Attacking-Distance-Aware Attack: Semi-targeted Model Poisoning on Federated Learning.

Existing model poisoning attacks on federated learning (FL) assume that an adversary has access to the full data distribution. In reality, an adversary usually has limited prior knowledge about clients' data. A poorly chosen target class renders an attack less effective. This work considers a semi-targeted situation where the source class is predetermined but the target class is not. The goal is to cause the misclassification of the global classifier on data from the source class. Approaches such as label flipping have been used to inject malicious parameters into FL. Nevertheless, it has shown that their performances are usually class-sensitive, varying with different target classes.
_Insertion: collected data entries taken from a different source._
Ba 15.939 12.699 -9.591
S 12.783 12.781 -9.58
S 9.594 15.815 -9.592
Ba 12.705 15.934 -9.593
S 9.678 2.775 -9.507
S 2.764 9.677 -9.514
Ba 15.933 9.592 -6.483
Ba 9.594 15.934 -6.482
Ba 3.207 3.204 -6.39
S 6.428 3.188 -6.405
S 3.19 6.427 -6.407
Ba 6.393 6.391 -6.392
S 9.596 6.382 -6.444
Ba 12.799 6.41 -6.388
S 6.381 9.594 -6.442
Ba 9.579 9.577 -6.445
S 12.781 9.603 -6.405
Ba 6.413 12.797 -6.385
S 9.606 12.782 -6.402
S 9.595 9.592 -3.374
Ba 12.704 9.592 -3.252
S 3.192 3.188 -3.168
Ba 6.395 3.199 -3.202
Ba 3.204 6.391 -3.203
S 6.388 6.384 -3.21
Ba 9.595 12.699 -3.247
Ba 9.584 6.465 -3.128
Ba 6.469 9.579 -3.128
Ba 6.469 6.465 -0.014

S in place of one Ba atom (Ba26S28, charge -1, atomic moments summing to 0.6 μB), loosely relaxed in r2SCAN+rVV10:
54
Lattice="9.5896 0 -9.5896 0 9.5896 -9.5896 9.5896 9.5896 0" pbc="T T T"
S 12.819 12.811 -15.956
S 15.978 15.953 -15.995
S 9.563 9.559 -15.857
Ba 9.618 12.748 -15.938
S 9.581 6.32 -12.789
S 6.37 9.56 -12.822
Ba 9.576 9.55 -12.788
S 12.773 9.568 -12.828
Ba 6.39 12.749 -12.795
S 9.588 12.76 -12.791
Ba 12.785 12.758 -12.782
S 15.987 12.762 -12.789
S 12.782 15.951 -12.8
Ba 15.977 15.961 -12.801
S 9.562 3.3 -9.626
S 6.399 6.318 -9.607
S 12.769 6.346 -9.602
Ba 9.586 6.439 -9.602
S 3.338 9.549 -9.628
Ba 6.401 9.55 -9.613
S 9.562 9.536 -9.628
Ba 12.756 9.555 -9.615
S 15.806 9.565 -9.616
Ba 3.232 12.728 -9.566
Ba 9.583 12.743 -9.6
Ba 15.918 12.678 -9.602
S 6.388 12.758 -9.599
S 12.782 12.767 -9.592
S 9.584 15.801 -9.602
Ba 6.454 16.024 -9.606
Ba 12.712 15.993 -9.604
S 10.129 1.409 -8.999
Ba 3.136 9.599 -6.467
Ba 16.003 9.564 -6.476
Ba 9.584 15.994 -6.477
S 6.405 3.179 -6.414
S 3.192 6.376 -6.406
Ba 6.386 6.38 -6.41
S 9.585 6.355 -6.419
Ba 12.786 6.397 -6.402
S 6.362 9.569 -6.415
Ba 9.573 9.559 -6.431
S 12.781 9.581 -6.409
Ba 6.404 12.759 -6.405
S 9.596 12.77 -6.405
Ba 12.784 12.762 -6.404
S 9.575 9.57 -3.379
Ba 9.584 12.681 -3.273
S 3.183 3.177 -3.191
Ba 3.188 6.377 -3.211
S 6.381 6.35 -3.218
Ba 6.437 9.555 -3.163
Ba 12.715 9.562 -3.185
Ba 9.582 6.44 -3.141

S in place of one Ba atom (Ba26S28, charge -3, atomic moments summing to 0.6 μB), loosely relaxed in r2SCAN+rVV10:
54
Lattice="9.5896 0 -9.5896 0 9.5896 -9.5896 9.5896 9.5896 0" pbc="T T T"
Ba 9.609 12.68 -16.079
S 12.825 12.777 -15.991
S 15.995 15.958 -16.004
S 9.682 9.39 -15.605
Ba 6.429 6.384 -12.808
S 9.6 6.353 -12.8
S 6.398 9.569 -12.846
S 12.811 9.573 -12.83
Ba 6.416 12.746 -12.803
Ba 12.804 12.747 -12.793
S 9.608 12.779 -12.794
S 15.993 12.766 -12.823
S 12.811 15.946 -12.818
Ba 12.761 19.155 -12.773
Ba 9.598 9.576 -12.697
Ba 9.603 16.023 -12.737
S 9.684 3.603 -9.754
S 15.633 9.417 -9.718
S 6.387 6.347 -9.614
S 12.795 6.34 -9.605
Ba 9.584 6.507 -9.589
S 3.366 9.538 -9.639
Ba 6.396 9.559 -9.619
S 9.55 9.628 -9.551
Ba 12.707 9.569 -9.611
Ba 16.162 12.596 -9.587
Ba 3.113 12.673 -9.6
S 6.371 12.761 -9.607
Ba 9.596 12.774 -9.599
S 12.813 12.77 -9.608
S 9.6 15.813 -9.605
Ba 6.445 15.989 -9.618
Ba 12.743 16.005 -9.61
S 8.993 1.263 -8.764
Ba 6.656 0.045 -6.65
Ba 3.104 9.568 -6.497
S 6.353 3.235 -6.354
S 3.227 6.357 -6.406
Ba 6.414 6.377 -6.426
S 9.609 6.372 -6.389
Ba 12.81 6.393 -6.431
S 6.378 9.57 -6.404
Ba 9.607 9.568 -6.401
S 12.837 9.572 -6.411
Ba 12.807 12.747 -6.426
Ba 6.41 12.757 -6.42
S 9.603 12.763 -6.396
Ba 9.61 15.985 -6.449
S 9.614 9.559 -3.367
S 3.22 3.18 -3.223
Ba 3.191 6.386 -3.2
S 6.398 6.353 -3.234
Ba 6.464 9.559 -3.157
Ba 9.602 12.702 -3.175

Ba in place of one S atom (Ba28S26, charge +2, atomic moments summing to 0.6 μB), relaxed in r2SCAN+rVV10:
54
Lattice="9.5896 0 -9.5896 0 9.5896 -9.5896 9.5896 9.5896 0" pbc="T T T"
S 9.707 9.688 -15.988
S 15.986 15.981 -16.007
Ba 11.666 11.712 -14.855
S 12.804 9.691 -12.925
S 9.694 12.836 -12.91
Ba 6.432 6.423 -12.811
S 9.62 6.415 -12.829
S 6.411 9.617 -12.831
S 16.039 12.817 -12.786
S 12.808 15.988 -12.819
Ba 9.527 9.533 -12.735
Ba 13.032 12.99 -12.271
S 9.565 3.236 -9.676
S 3.24 9.571 -9.669
S 6.391 6.395 -9.592
Ba 9.608 6.427 -9.645
S 12.8 6.385 -9.597
Ba 6.439 9.611 -9.648
S 9.624 9.62 -9.618
Ba 12.815 9.568 -9.605
S 16.006 9.618 -9.62
S 6.38 12.799 -9.59
Ba 9.568 12.814 -9.595
Ba 15.986 12.794 -9.611
S 9.615 16.006 -9.614
Ba 12.787 15.981 -9.614
S 12.781 12.774 -9.397
Ba 9.081 3.396 -6.671
Ba 3.432 9.125 -6.668
S 6.2 3.189 -6.406
S 3.198 6.227 -6.409
Ba 6.403 6.396 -6.398
S 9.62 6.389 -6.427
Ba 12.817 6.455 -6.422
S 12.809 9.536 -6.431
S 6.432 9.59 -6.44
Ba 9.61 9.601 -6.417
Ba 15.992 9.572 -6.428
Ba 6.452 12.8 -6.396
S 9.545 12.801 -6.427
Ba 9.578 15.991 -6.422
Ba 12.698 12.704 -6.311
S 3.216 3.211 -3.162
Ba 6.388 3.22 -3.19
Ba 3.215 6.397 -3.196
S 6.408 6.414 -3.231
Ba 9.604 6.44 -3.22
Ba 6.436 9.616 -3.232
S 9.613 9.608 -3.23
Ba 12.8 9.6 -3.234
Ba 9.609 12.8 -3.233
Ba 3.181 3.194 -0.063
Ba 0.035 0.035 -0.043
Ba 6.413 6.412 -0.031

Ba in place of one S atom (Ba28S26, charge +4), relaxed in r2SCAN+rVV10:
54
Lattice="9.5896 0 -9.5896 0 9.5896 -9.5896 9.5896 9.5896 0" pbc="T T T"
Ba 16.021 16.017 -19.158
Ba 11.85 11.849 -16.902
Ba 9.568 6.391 -15.956
Ba 6.392 9.567 -15.957
S 9.846 9.844 -15.971
S 15.959 15.957 -15.961
Ba 9.568 3.213 -12.78
Ba 6.418 6.416 -12.754
S 9.625 6.403 -12.765
Ba 12.787 6.396 -12.768
Ba 3.215 9.567 -12.778
S 6.404 9.622 -12.766
S 12.808 9.639 -12.816
Ba 6.398 12.785 -12.771
S 9.636 12.807 -12.816
S 15.956 12.8 -12.805
S 12.801 15.958 -12.802
Ba 9.608 9.608 -12.732
Ba 16.021 9.605 -12.741
Ba 9.605 16.018 -12.74
Ba 12.803 12.805 -12.59
Ba 6.39 3.212 -9.603
Ba 3.214 6.391 -9.602
Ba 9.608 6.435 -9.564
Ba 6.44 9.607 -9.564
S 9.618 9.613 -9.552
Ba 12.801 9.575 -9.591
Ba 9.58 12.799 -9.59
S 12.802 12.799 -9.632
S 12.809 6.349 -9.527
S 6.405 6.403 -9.547
S 16.003 9.625 -9.544
S 6.355 12.806 -9.537
S 9.63 16.002 -9.542
S 9.848 3.194 -9.318
S 3.199 9.846 -9.318
Ba 12.656 12.655 -6.512
S 6.119 3.182 -6.399
S 3.184 6.121 -6.397
Ba 6.402 6.397 -6.386
S 9.645 6.35 -6.363
Ba 12.808 6.575 -6.364
S 12.801 9.535 -6.368
S 6.356 9.638 -6.364
Ba 9.579 9.575 -6.369
Ba 6.58 12.805 -6.369
S 9.538 12.799 -6.367
Ba 8.942 3.387 -6.191
Ba 3.392 8.944 -6.191
S 3.182 3.182 -3.456
S 6.383 6.384 -3.201
S 9.628 9.626 -3.165
Ba 3.387 3.383 -0.633
Ba 9.544 9.544 -0.036

Ba in place of one S atom (Ba28S26, charge -2), relaxed in r2SCAN+rVV10:
54
Lattice="9.5896 0 -9.5896 0 9.5896 -9.5896 9.5896 9.5896 0" pbc="T T T"
Ba 9.616 9.61 -19.158
Ba 15.965 15.962 -19.16
Ba 9.588 6.399 -15.985
Ba 6.399 9.584 -15.983
S 9.569 9.569 -15.987
Ba 12.788 12.786 -15.987
S 16.008 16.004 -15.983
Ba 9.587 3.196 -12.781
S 9.59 6.397 -12.785
Ba 12.79 6.398 -12.783
Ba 3.199 9.586 -12.783
S 6.396 9.589 -12.787
Ba 9.612 9.611 -12.808
S 12.79 9.564 -12.762
Ba 15.963 9.61 -12.809
Ba 6.402 12.787 -12.781
S 9.559 12.787 -12.756
Ba 12.775 12.784 -12.751
S 16.013 12.787 -12.761
Ba 9.612 15.962 -12.808
S 12.79 16.007 -12.762
Ba 15.963 15.962 -12.81
S 9.564 3.196 -9.617
Ba 3.197 6.399 -9.596
S 6.397 6.396 -9.592
Ba 9.614 6.373 -9.569
S 12.788 6.418 -9.616
S 3.197 9.566 -9.615
Ba 6.375 9.611 -9.571
S 9.591 9.589 -9.59
Ba 12.788 9.586 -9.596
S 15.988 9.586 -9.592
S 6.429 12.787 -9.622
Ba 9.587 12.787 -9.599
S 12.794 12.788 -9.591
Ba 15.99 12.786 -9.599
S 9.591 15.985 -9.591
Ba 3.199 3.196 -6.393
S 6.397 3.196 -6.4
Ba 9.55 3.199 -6.379
S 3.199 6.39 -6.395
Ba 6.4 6.399 -6.392
S 9.569 6.415 -6.396
Ba 12.787 6.452 -6.396
Ba 3.2 9.53 -6.392
S 6.419 9.568 -6.393
Ba 9.588 9.584 -6.394
S 12.789 9.593 -6.394
Ba 6.436 12.786 -6.407
S 9.59 12.787 -6.391
S 3.194 3.197 -3.195
S 6.396 6.395 -3.196
S 9.589 9.586 -3.195
Ba 3.212 3.198 -0.036

Ba in place of one S atom (Ba28S26, charge +3, atomic moments summing to 0.2 μB), relaxed in r2SCAN+rVV10:
54
Lattice="9.5896 0 -9.5896 0 9.5896 -9.5896 9.5896 9.5896 0" pbc="T T T"
Ba 16.024 16.021 -19.147
Ba 11.641 11.642 -17.119
Ba 9.571 6.39 -15.951
S 15.983 15.98 -15.959
Ba 6.389 9.569 -15.95
S 9.736 9.736 -15.945
Ba 9.572 3.218 -12.783
Ba 6.416 6.413 -12.755
S 9.621 6.408 -12.761
Ba 12.786 6.402 -12.764
Ba 3.221 9.569 -12.78
S 6.411 9.616 -12.76
S 12.813 9.607 -12.755
Ba 6.404 12.782 -12.767
S 9.608 12.809 -12.761
S 15.983 12.798 -12.776
S 12.802 15.98 -12.776
Ba 9.607 9.605 -12.72
Ba 16.026 9.609 -12.734
Ba 12.812 12.808 -12.706
Ba 9.614 16.021 -12.736
Ba 6.387 3.218 -9.598
Ba 3.22 6.39 -9.598
Ba 9.606 6.449 -9.565
S 12.81 6.406 -9.554
Ba 6.451 9.605 -9.564
S 9.619 9.617 -9.552
Ba 12.804 9.604 -9.564
S 6.41 12.809 -9.562
Ba 9.607 12.802 -9.564
S 12.805 12.806 -9.638
S 6.41 6.408 -9.549
S 16.002 9.62 -9.547
S 9.622 16.001 -9.548
S 9.733 3.224 -9.437
S 3.225 9.735 -9.435
Ba 12.682 12.685 -6.487
S 6.182 3.192 -6.382
S 3.195 6.189 -6.385
Ba 6.405 6.402 -6.385
S 9.616 6.406 -6.361
Ba 12.812 6.462 -6.359
S 12.808 9.531 -6.362
S 6.415 9.607 -6.358
Ba 9.607 9.604 -6.367
Ba 6.464 12.808 -6.359
S 9.531 12.806 -6.365
Ba 9.033 3.443 -6.136
Ba 3.452 9.042 -6.129
S 3.198 3.192 -3.398
S 6.391 6.389 -3.19
S 9.624 9.619 -3.169
Ba 3.445 3.444 -0.548
Ba 9.507 9.508 -0.074
H 8.47 4.219 19.903
H 1.852 6.271 19.9
H 3.134 5.066 19.987
H 3.027 0.165 20.321
H 6.115 2.497 20.303
H 8.854 5.893 20.291
H 10.857 1.277 20.39
H 3.471 6.732 20.445
H -1.1 8.187 20.396
H 6.761 9.433 20.413
H 1.962 10.456 20.364
H 0.687 3.715 20.467
H 5.872 4.826 20.563
H 8.498 2.264 20.963
C 5.77 4.852 21.643
H 4.276 3.276 21.706
H 7.239 6.428 21.911
C 8.378 2.343 22.037
H 6.853 0.802 22.134
H 9.824 3.948 22.248
C 4.864 3.976 22.29
C 6.542 5.763 22.405
C 7.453 1.503 22.704
C 9.134 3.292 22.767
Mo 6.927 3.663 23.218
C 4.73 4.01 23.699
C 6.407 5.798 23.814
C 7.294 1.6 24.108
H 4.045 3.333 24.196
C 8.972 3.394 24.172
H 7.003 6.491 24.397
C 5.502 4.922 24.462
H 6.581 0.965 24.62
H 9.529 4.136 24.732
C 8.058 2.542 24.841
H 5.405 4.944 25.541
H 7.926 2.626 25.913

A slab (C36H81Mo88S9), relaxed in r2SCAN+rVV10 with the first 44 atoms held:
214
Lattice="12.9631 0 0 -6.1003 11.8623 0 0 0 27.5" pbc="T T F"
Mo 6.482 0 6
Mo 9.15 0.539 6
Mo 11.819 1.078 6
Mo 1.525 1.618 6
Mo 4.194 2.157 6
Mo 6.863 2.696 6
Mo 9.532 3.235 6
Mo -0.762 3.774 6
Mo 1.906 4.314 6
Mo 4.575 4.853 6
Mo 7.244 5.392 6
Mo -3.05 5.931 6
Mo -0.381 6.47 6
Mo 2.288 7.01 6
Mo 4.957 7.549 6
Mo 7.625 8.088 6
Mo -2.669 8.627 6
Mo 0 9.166 6
Mo 2.669 9.706 6
Mo 5.338 10.245 6
Mo -4.957 10.784 6
Mo -2.288 11.323 6
Mo 0 0 8.223
Mo 2.669 0.539 8.223
Mo 5.338 1.078 8.223
Mo 8.007 1.618 8.223
Mo 10.676 2.157 8.223
Mo 0.381 2.696 8.223
Mo 3.05 3.235 8.223
Mo 5.719 3.774 8.223
Mo 8.388 4.314 8.223
Mo -1.906 4.853 8.223
Mo 0.763 5.392 8.223
Mo 3.431 5.931 8.223
Mo 6.1 6.47 8.223
Mo 8.769 7.01 8.223
Mo -1.525 7.549 8.223
Mo 1.144 8.088 8.223
Mo 3.813 8.627 8.223
Mo 6.482 9.166 8.223
Mo -3.813 9.706 8.223
Mo -1.144 10.245 8.223
Mo 1.525 10.784 8.223
Mo 4.194 11.323 8.223
Mo 9.141 0.537 10.447
Mo 11.795 1.098 10.422
Mo 6.837 2.724 10.433
Mo 1.884 4.326 10.443
Mo -3.053 5.948 10.446
Mo 2.296 7.002 10.44
Mo 7.613 8.098 10.438
Mo -2.655 8.614 10.445
Mo 2.652 9.712 10.426
Mo 5.347 10.225 10.436
Mo -4.949 10.788 10.443
Mo -2.305 11.343 10.425
Mo 0.393 11.843 10.435
Mo 1.551 1.622 10.474
Mo 4.188 2.156 10.47
Mo 9.541 3.238 10.485
Mo -0.777 3.768 10.475
Mo 4.544 4.848 10.475
Mo 7.244 5.386 10.456
Mo -0.4 6.478 10.46
Mo 4.975 7.549 10.457
Mo 0.01 9.169 10.458
Mo 7.967 1.596 12.547
Mo 6.839 11.856 12.549
Mo 5.326 1.064 12.579
Mo 0.348 2.662 12.599
Mo 0.799 5.399 12.604
Mo 3.44 5.918 12.616
Mo 6.109 6.481 12.596
Mo 8.809 6.976 12.6
Mo 1.189 8.08 12.587
Mo 3.83 8.599 12.584
Mo -3.776 9.68 12.556
Mo -1.131 10.24 12.556
Mo 4.213 11.277 12.554
Mo 5.781 3.789 12.677
Mo 8.373 4.33 12.657
Mo -1.858 4.811 12.679
Mo -1.506 7.533 12.712
Mo 6.526 9.185 12.717
Mo 2.606 0.486 12.756
Mo 10.599 2.076 12.756
Mo 3.06 3.238 12.761
Mo 1.526 10.795 12.756
S 9.087 0.511 14.364
S 3.957 1.75 14.435
S -1.106 3.297 14.429
S 5.229 8.019 14.443
S 0.161 9.425 14.393
S -4.914 10.888 14.372
S 2.198 4.877 14.542
S -2.833 6.554 14.58
S 7.134 3.746 14.721
H 7.352 6.024 15.569
H 2.728 6.973 15.574
H 4.065 5.828 15.748
H -2.628 8.69 15.693
H 5.202 9.982 15.78
H 1.138 0.774 15.949
C 2.984 5.947 15.856
H 4.193 3.484 16.011
C 7.059 5.071 16.017
H 0.032 11.159 15.987
C -2.877 7.691 16.061
C 5.13 8.928 16.062
C 0.036 10.075 16.128
C -5.013 11.556 16.109
C 8.863 0.926 16.165
H 8.738 2.011 16.151
C 3.968 2.428 16.165
C -1.324 3.618 16.243
H -1.371 4.706 16.288
H 6.015 5.145 16.341
H 7.904 0.485 16.444
H -3.921 7.694 16.386
H 4.116 8.737 16.427
H 2.94 2.339 16.525
H 10.66 3.218 16.511
H -0.952 9.776 16.482
H 6.946 11.307 16.463
H 5.972 1.873 16.646
H 2.107 9.866 16.636
H -2.954 11.23 16.601
H 10.946 0.784 16.653
H 0.754 3.35 16.694
H 7.167 8.716 16.683
H 8.998 4.645 16.8
H -0.92 7.201 16.785
C 9.982 0.49 17.085
C 4.979 1.812 17.106
C -0.216 3.092 17.134
C 6.166 8.52 17.084
C 1.129 9.625 17.07
C -3.939 11.077 17.06
H -0.255 2 17.192
C 7.965 4.662 17.165
C -1.953 7.201 17.157
H 1.099 8.534 17.185
H -4.039 10.001 17.235
H 3.901 11.262 17.171
H 4.763 0.752 17.274
C 2.529 5.618 17.263
H 6.105 7.443 17.257
H 1.455 5.817 17.364
H -2.197 6.16 17.39
H 7.724 3.633 17.462
H 2.671 4.552 17.465
H 4.385 6.262 18.129
H 8.135 6.586 18.109
H 3.149 7.501 18.098
H 2.196 1.042 18.181
H 5.162 3.63 18.236
H -1.883 9.072 18.223
H 6.041 10.346 18.204
C 3.314 6.434 18.288
H 1.004 11.393 18.276
H 9.796 2.213 18.354
C 4.975 2.567 18.436
H -0.26 4.788 18.446
C 7.873 5.562 18.39
C -2.049 8.014 18.443
C 5.962 9.271 18.396
C 0.972 10.309 18.428
C -4.029 11.836 18.384
C 9.81 1.123 18.467
C -0.33 3.698 18.534
H 6.832 5.6 18.737
H 4.935 9.102 18.741
H -3.071 7.945 18.833
H -0.026 10.094 18.826
H -5.043 11.726 18.788
H 8.828 0.85 18.867
H 3.974 2.512 18.881
H -1.327 3.491 18.939
H 7.011 2.102 19.008
H -2.001 11.434 19.041
H 11.883 0.891 19.055
H 1.731 3.355 19.111
H -0.042 7.567 19.122
H 3.028 10.09 19.064
H 9.816 5.046 19.193
H 7.967 8.984 19.167
C 6.005 2.049 19.43
C 2.023 9.903 19.448
C -3.02 11.395 19.434
C 10.886 0.724 19.467
C 0.727 3.199 19.51
C 8.776 5.096 19.524
C -1.065 7.547 19.506
C 6.932 8.877 19.5
H 5.812 1.007 19.696
H 0.614 2.132 19.71
C 2.958 6.104 19.731
H 1.952 8.841 19.691
H 4.712 11.53 19.731
H -1.28 6.522 19.818
H 6.789 7.837 19.8
H -3.207 10.371 19.762
H 8.494 4.096 19.866
H 1.887 6.229 19.915
H 3.212 5.069 19.969
H 3.04 0.178 20.315
H 10.806 1.304 20.389
H 5.999 2.635 20.352
H 8.731 5.771 20.382
H 3.496 6.749 20.43
H -1.099 8.18 20.396
H 6.803 9.504 20.385
H 1.913 10.466 20.378
H 0.665 3.726 20.464

A slab (C44H84Mo89S8), relaxed in r2SCAN+rVV10 with the first 44 atoms held:
225
Lattice="12.9631 0 0 -6.1003 11.8623 0 0 0 32.5" pbc="T T F"
Mo 6.482 0 6
Mo 9.15 0.539 6
Mo 11.819 1.078 6
Mo 1.525 1.618 6
Mo 4.194 2.157 6
Mo 6.863 2.696 6
Mo 9.532 3.235 6
Mo -0.762 3.774 6
Mo 1.906 4.314 6
Mo 4.575 4.853 6
Mo 7.244 5.392 6
Mo -3.05 5.931 6
Mo -0.381 6.47 6
Mo 2.288 7.01 6
Mo 4.957 7.549 6
Mo 7.625 8.088 6
Mo -2.669 8.627 6
Mo 0 9.166 6
Mo 2.669 9.706 6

Typically, an attack becomes less effective when shifting to a different target class. To overcome this challenge, we propose the Attacking Distance-aware Attack (ADA) that enhances model poisoning in FL by finding the optimized target class in the feature space. ADA deduces pair-wise class attacking distances using a Fast LAyer gradient MEthod (FLAME). Extensive evaluations were performed on five benchmark image classification tasks and three model architectures using varying attacking frequencies. Furthermore, ADA's robustness to conventional defenses of Byzantine-robust aggregation and differential privacy was validated. The results showed that ADA succeeded in increasing attack performance to 2.8 times in the most challenging case with an attacking frequency of 0.01 and bypassed existing defenses, where differential privacy that was the most effective defense still could not reduce the attack performance to below 50%.